World Bank officials and others point to cutbacks in United States bilateral economic aid as one of two key failures of the economic recovery program for Africa. The other is the failure of the international donor community and Africa to come up with a plan for debt relief.
Some African nations are actually paying back more on old loans than they are getting in new assistance. Debt repayments are a heavy burden for many African nations. Ghana, for example, is paying 60 percent of its export earnings on debt payments, says Lewis. More grants, and loans on easier terms, are needed, some officials say.
Lewis says that along with more foreign aid and debt relief, African nations need higher prices for their exports, such as cotton, coffee, cocoa, and minerals.
He is optimistic about aid and debt relief, but not about higher commodity prices, which are at about the lowest point they have been in 50 years, he says. International agreements to prop up prices have failed so far, though new negotiations are under way.
He says healthy Western economies are needed to be good buyers of African products at decent prices for the Africans.
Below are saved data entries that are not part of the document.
DFT results

Task: estimate the DFT (PBE) result for Zn2Cd2Se3Te (Pmm2, No. 25).
Answer: mean atomic volume 28.0 Å³/atom

Q: What does Stillinger-Weber (force field) give for Cd2HgZnS4 (P3m1, No. 156) (ε_biax = +0.8% in the (0001) plane)?
A: The mean atomic volume is 23.7 Å³/atom.

Q: What does PET-MAD-S 1.6 (machine-learned potential) give for CsCl-type CoGa (uniaxial [111] strain of -0.8%)?
A: The mean atomic volume is 11.4 Å³/atom.
In experiments on unstrained CoGa (Pm-3m), the volume is 11.92 Å³/atom (diffraction).

Q: What does PBE+D3(BJ) give for AlB3N3P (P3m1, No. 156)?
A: The mean atomic volume is 10.6 Å³/atom.

Task: estimate the CHGNet 0.3.0 (machine-learned potential) result for Sc3In2Ga3 (P-6m2, No. 187).
Answer: mean atomic volume 21.1 Å³/atom

Q: What does SevenNet-l3i5 (machine-learned potential) give for KBiTe2 (R-3m) (-0.8% biaxial strain in the (0001) plane)?
A: The mean atomic volume is 37.7 Å³/atom.

Q: What does DFT (PBEsol) give for Cs3Rb2Br2I3 (I4/mmm, No. 139)?
A: The mean atomic volume is 49.5 Å³/atom.

Task: estimate the DFT (PBEsol) result for BiAlO3 (R3m, No. 160).
Answer: mean atomic volume 11.0 Å³/atom

Q: What does DFT (PBEsol) give for Y2Sc2GaN5 (R3m, No. 160)?
A: The mean atomic volume is 12.1 Å³/atom.

Task: estimate the DFT (PBE) result for HfZrC2 (P4/mmm, No. 123).
Answer: mean atomic volume 12.8 Å³/atom

Task: estimate the PET-MAD-S 1.6 (machine-learned potential) result for GeBi2Te4 (I-4m2, No. 119).
Answer: mean atomic volume 33.7 Å³/atom
As measured, GeBi2Te4 (R-3m) has a volume of 29.61 Å³/atom (diffraction).

Q: What does DFT (PBE) give for Ti2NbVS8 (Pmmm)?
A: The mean atomic volume is 19.5 Å³/atom.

And an economically healthy African continent could provide good markets for Western products, Lewis says.
There is still skepticism among some officials, including a top African official at the International Monetary Fund and a World Bank economist, as to whether the African leaders have taken much action on reforms since the UN session.
But the US State Department recently reported that some 33 of 45 sub-Saharan African nations have ``undertaken significant reform measures since 1982.'' The report gives partial credit to the reforms for some of the increases in agricultural production over the past few years.